With my uncle's passing, an important bloodlink to my late father also disappears. Born only two years apart, it was evident that they would spend their childhood together and by all accounts, they were inseparable in that timeframe. Only later, when R. made a career in the industry, and work and marriage took him to other areas physically, did they grow apart somewhat. Yet both lived and laboured honorably, had sound marriages, and raised their offspring admirably. My cousins are the closest to the brothers I never had, and I am grateful for them.

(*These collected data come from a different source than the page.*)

Q: What does DFT-r2SCAN give for copper at the coincidence-lattice interface of iridium (111) with the (0001) face of β-phase Si3N4 (minimum-energy site, areal solute density 1/1.60 nm⁻², commensurate 25:3 surface cells, θ = 30°, ε(Si3N4) = 3.2%, 3.2%) (remark: an idealized interface, with no sites tried inside the Si3N4)?
A: The d_min(Cu-Ir) at the Cu solute is 2.55 angstrom, the d_min(Cu-N) at the Cu solute is 3.09 angstrom, the d_min(Cu-Si) at the Cu solute is 3.44 angstrom, the Q_Bader(Cu solute) is 0.38 e, the Hirshfeld-projected local moment on the Cu impurity atom is 0.00 Bohr magnetons and the V_Voronoi of the Cu solute is 16.2 Å^3.

Q: What does rev-vdW-DF2//r2SCAN+rVV10 give for the etch step (*Ge)2GeF2 + HF(g) + NH3(g) → (*Ge)GeF3 + *GeH + NH3(g) (HF breaking the Ge-Ge back bond, with NH3 as the proton's relay; once the site has reacted with 1 HF) on Ge(111), with one H on each top Ge atom (1.25 nm² cell) (remark: not checked against measurements)?
A: The total adsorption energy of the two co-adsorbed reactants (negative for exothermic adsorption) is -1.08 eV, the E(separated products) − E(separated reactants) is 0.02 eV, the reaction energy ΔEr (free reactants to adsorbed products, desorption excluded) is -0.26 eV and the energy required to desorb the volatile reaction product is 0.28 eV.

Task: estimate the HISS result for V_O in a-In-Ga-Zn-O (In:Ga:Zn = 3:2:1) (mean over sites, EF = E_CBM, vs. ½O2) (remark: a learned potential made the glass; not checked against measurements; some of its traps are shallow in r2SCAN, and may ionise in a larger cell).
Answer: formation energy in charge state 0 4.01 eV

Q: What does RPBE//r2SCAN+rVV10 give for the reaction Al(Me2amd)2* + H(Me2amd)(g) → Al(Me2amd)3* + H* (on O) (Me2amd = N,N'-dimethylacetamidinate) at a top Al atom (originally bonded to 3 O) on clean amorphous Al2O3 surface (lateral cell area of 1.11 nm²) (remark: not checked against measurements; a state may be metastable; crowded by its periodic images; one patch of a glass that a learned potential made)?
A: The energy change on ligand uptake is 0.96 eV.

Q: What does PBEsol on rescaled r2SCAN geometries give for a free-standing 0.61 nm diameter [2-1-10] nanowire of TaN (space group P-6m2) (8 atoms per repeat, as Ta4N4)?
A: The maximum atomic magnetic moment is 0.27 Bohr magnetons, the minimum local magnetic moment (negative if antiparallel to the largest) is -0.27 Bohr magnetons and the sum of local magnetic moments per 8-atom cell is 0.00 Bohr magnetons.

Task: estimate the rev-vdW-DF2 result for an ordered monolayer of the thiol C7H8S (R-SH → RS* + H*, R = benzyl, H* on a surface anion) on adsorbate-free monoclinic HfO2(-111) surface (surface density 4.58 molecules per nm², 2 in each cell) (remark: protons moved, so the layer isn't quite the equation's product).
Answer: average number of bonds to the surface 1 per molecule and average S(molecule)–Hf(surface) bond distance 2.70 angstrom

Q: What does DFT-r2SCAN give for an O atom (bonded to 2 In and 2 Ga; 2.80 Å from the defect) at interstitial H (charge -1; as a hydroxyl; nearest metals Ga at 2.3 Å, Ga at 2.6 Å, In at 2.9 Å, Ga at 2.9 Å and Zn at 3.0 Å) in a-InGaZnO4 cooled at a rate of 270 × 10¹² K/s (remark: not checked against measurements; a learned potential made the glass; metals trap two of the electrons, and in HSE06 such forms are almost never as stable as charge +1; includes a lasting rearrangement of the glass; without the cell's charged background, about 0.2 eV higher per unit of positive charge; with the core hole its sign may differ)?
A: The initial-state ΔBE(O 1s) vs. the O mean in the defect-free film is -0.15 eV and the initial-state O 1s core-level shift (CLS) from the same atom's binding energy in the pristine structure is -0.16 eV.

Task: estimate the HSE06 on r2SCAN geometries result for a Zn atom (bonded to 5 O at 1.98 to 2.12 Å) in amorphous phase of In-Ga-Zn-O with 1:1:2 cation stoichiometry (defect-free, melt-quenched sample 6) (remark: such values missed their lab check; a learned potential made the glass).
Answer: C_Q (e²qQ/h) of ⁶⁷Zn 24.4 MHz

Task: estimate the r2SCAN+rVV10//rev-vdW-DF2 result for CH3CH(CH3)OH* dissociation to CH3CH(CH2)OH* + H* at the (111) surface of iridium (remark: not checked against measurements).
Answer: energy change of the surface reaction, each species adsorbed on its own -0.34 eV

Task: estimate the DFT-r2SCAN result for an In atom (bonded to 5 O; 3.23 Å from the defect) at interstitial H (charge -1; as a hydroxyl; nearest metals Zn at 2.4 Å, Ga at 2.5 Å, Zn at 2.6 Å, In at 2.8 Å and In at 3.0 Å) in amorphous phase of In-Ga-Zn-O with 5:1:6 cation stoichiometry (remark: not checked against measurements; a learned potential made the glass; it may ionize in a larger cell; metals trap two of the electrons, and in HSE06 such forms are almost never as stable as charge +1; without the cell's charged background, about 0.2 eV higher per unit of positive charge; with the core hole its sign may differ).
Answer: initial-state ΔBE(In 1s) vs. the In mean in the defect-free film 0.04 eV and initial-state In 1s core-level shift (CLS) from the same atom's binding energy in the pristine structure 0.08 eV

Q: What does harmonic transition-state theory on rev-vdW-DF2 give for the reaction Al(EtCp)(CH3)2* → Al(EtCp)(CH3)* + CH3* on Al/Ni-terminated NiAl(110) (remark: this method missed its lab check on barriers)?
A: The base-10 logarithm of the forward reaction rate constant in s⁻¹ at 200 °C is 10.9, the base-10 logarithm of the forward reaction rate constant in s⁻¹ at 300 °C is 11.3, the base-10 logarithm of the forward reaction rate constant in s⁻¹ at 400 °C is 11.6, the log10 kb (s⁻¹ per site, unit coverages) at 300 °C is 10.4 and the log10 of the reactive sticking coefficient at 300 °C is 0.0.

Task: estimate the DFT (LDA) result for polar orthorhombic (Pca21) Hf0.5Zr0.5O2 with Gd on 12.5% of the cation sites and compensating vacancies on 3.12% of the O sites (no applied stress, random alloy modelled by one Hf14Zr14Gd4O62 SQS, single-domain, axis convention: 1 the longest axis, 3 parallel to P on the fluorite-referenced branch) (remark: not checked against measurements).
Answer: piezoelectric strain constant d33 -2.2 pm/V, piezoelectric strain constant d31 3.3 pm/V, piezoelectric strain constant d32 -3.4 pm/V, piezoelectric strain constant d15 4.5 pm/V, piezoelectric strain constant d24 13.4 pm/V and thin-film piezoelectric coefficient d33,f along c, substrate-clamped -2.30 pm/V

Task: estimate the ωB97M-V//r2SCAN+rVV10 result for the reaction Ru(tmm)(CO)3 → Ru(tmm)(CO)2* + CO (Ru(tmm)(CO)3 = tricarbonyl(trimethylenemethane)ruthenium) at a full inhibitor layer of butylamine (bound by BuNH2 → C4H11N*; 1.7 per nm²), less one molecule per cell, on amorphous Si3N4 with 4.3 NH2 and 4.3 NH per nm² (1.16 nm² cell) (remark: not checked against measurements; a lower path may exist; an unconfirmed saddle; its edge-sharing tetrahedra may be unusually reactive; one patch of a glass that a learned potential made; other bonds change too; the slab has a lower form; the top may be a constrained point on the way into the layer).
Answer: TS energy relative to separated reactants 0.76 eV, activation energy Ea referenced to the adsorbed state 1.57 eV and ΔETS = ETS(with inhibitor) − ETS(without inhibitor), best site on each surface -0.09 eV

Q: What does DFT-HSE06 give for an O atom (bonded to 2 Al at 1.69 to 1.71 Å with an angle of 121°; 2.5 Å into the amorphous Al2O3 from the interface) in a stack of Si(001) with an overlayer of Al2O3 (remark: one small model of the interface)?
A: The IAO-derived net atomic charge q(O) in the ground state is -0.93 e.

Q: What does DFT-r2SCAN give for a vacancy of Si next to interstitial H in 4H-SiC (space group P63mc) (4H polytype, charge -3, Cs symmetry, local vibrational mode: the highest of 3 found about its light atoms, mainly a stretch of C-H) (remark: further local modes may be missing)?
A: The fraction of the mode's kinetic energy localized on the defect's H atom is 0.93, the fractional contribution to the mode kinetic energy from a C neighbour 1.10 Å away from the H of the defect is 0.07 and the angle between the c axis and the displacement of the defect H atom is 71 °.

Q: What does harmonic transition-state theory on RPBE//rev-vdW-DF2 give for cyclo[CH2CH2CH2CH2CH2]* -> cyclo[CH2CH2CH2CH2CH]* + H* on Si-terminated Mo3Si(110) (remark: the barrier may be too low, as DFT didn't follow the whole path; the reactant is unbound in this method, so this means little)?
A: The base-10 logarithm of the forward reaction rate constant in s⁻¹ at 200 °C is -1.2, the base-10 logarithm of the forward reaction rate constant in s⁻¹ at 300 °C is 1.0 and the base-10 logarithm of the forward reaction rate constant in s⁻¹ at 400 °C is 2.5.

Task: estimate the ωB97M-V/SMD//B3LYP-D4 with no outer waters result for aqueous [Ni(NO3)(OH)(H2O)4] (octahedral, triplet, ligand bound by 1 O; ligand, in any protonation state: nitrate).
Answer: Ni–O(ligand) Wiberg bond index 0.14, Wiberg bond order of the Ni–hydroxide bond 0.29, minimum Ni–water Wiberg bond order 0.15 and highest WBI among the Ni–H2O bonds 0.16

Q: What does detailed balance with unit sticking on r2SCAN+rVV10//rev-vdW-DF2 give for HfCl4 adsorbed on Hf/N-terminated HfN(100) (remark: the same calculation in rev-vdW-DF2 missed its lab check on binding energies; the program warned about an electronic state)?
A: The log10(k_des/s⁻¹) at 200 °C is -34.2, the log10(k_des/s⁻¹) at 300 °C is -25.1 and the log10(k_des/s⁻¹) at 400 °C is -18.8.

Task: estimate the a collision-limit estimate on ωB97M-V//PBE0-D3(BJ) result for the gas-phase reaction Hf(OH)(OMe)3 → Hf(OMe)3 + OH (remark: not checked against measurements).
Answer: log10 k∞ (s⁻¹), upper bound, 200 °C -41.0, log10 k∞ (s⁻¹), upper bound, 300 °C -30.6 and log10 k∞ (s⁻¹), upper bound, 400 °C -23.3

Q: What does transition-state theory on r2SCAN+rVV10 with RPBE's prefactor give for a single Cu adatom on Co(0001) with a quarter monolayer of N (remark: not checked against measurements; the added element's arrangement is assumed)?
A: The surface-diffusion hop rate per path, lowest-barrier direction, 25 °C is 5.5e+09 s⁻¹, the surface-diffusion hop rate per path, lowest-barrier direction, 100 °C is 2e+10 s⁻¹ and the surface-diffusion hop rate per path, lowest-barrier direction, 250 °C is 8.7e+10 s⁻¹.

Task: estimate the DFT-r2SCAN result for a Zn atom (bonded to 4 O; 3.54 Å from the defect) at interstitial H (charge -1; as a hydroxyl; nearest metals Ga at 2.4 Å, Zn at 2.6 Å, In at 2.8 Å, In at 2.9 Å and Ga at 3.2 Å) in amorphous phase of In-Ga-Zn-O with 1:4:1 cation stoichiometry (remark: such values missed their lab check; a learned potential made the glass; metals trap two of the electrons, and in HSE06 such forms are almost never as stable as charge +1).
Answer: C_Q (e²qQ/h) of ⁶⁷Zn 22.1 MHz and EFG tensor asymmetry 0.78

Task: estimate the rev-vdW-DF2 result for Al(CH3)3 adsorbed on Mo(110) precovered with 7.1 CH3 per nm² (1.12 nm² cell) (remark: this method missed its lab check on clean surfaces).
Answer: binding energy to the surface (negative if bound) -0.56 eV

Q: What does r2SCAN molecular dynamics give for one impact of a neutral 25 eV Ar atom on two-dimensional MoS2 monolayer (incident along the normal, aimed at a point 0.1 Å from the highest Mo atom, on a line that passes 1.77 Å from S at the top and 1.80 Å from S at the top, slab at 0 K, depths below the host's highest atom, negative above it) (remark: one trajectory, not a mean)?
A: The total kinetic energy of the slab atoms after 164.4 fs is 9.44 eV and the total kinetic energy of the slab atoms after 374.3 fs is 6.15 eV.

Task: estimate the r2SCAN-D4//PBE0-D3(BJ) result for the gas-phase reaction Mo(NtBu)2(NMe2)2 + H2 → Mo(NtBu)2H(NMe2) + HNMe2 (remark: not checked against measurements).
Answer: reaction enthalpy at 298 K 56.4 kJ mol⁻¹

Now R. is no more, and I wish I could say from the bottom of my heart that he is now reunited with his brother, my father. Yet at least four decades of living in a sick society where daily assaults on Christianity are the rule, have taken their toll... and I admit that right now it's hard to be assured of their being together again. Still, let us recall Pope Benedict XVI saying bravely that "doubt is the handmaiden of faith", and, regardless, I keep going back to feeling and being a Christian as if it's the most natural state in the world. I guess I should feel lucky for that.

I guess I am.

"Yea, though I walk through the valley of the shadow of death, I will fear no evil: for Thou art with me; Thy rod and Thy staff they comfort me."
~ Psalm 23:4 ~

Rest in Peace, dear Uncle, and thank you for everything. God bless.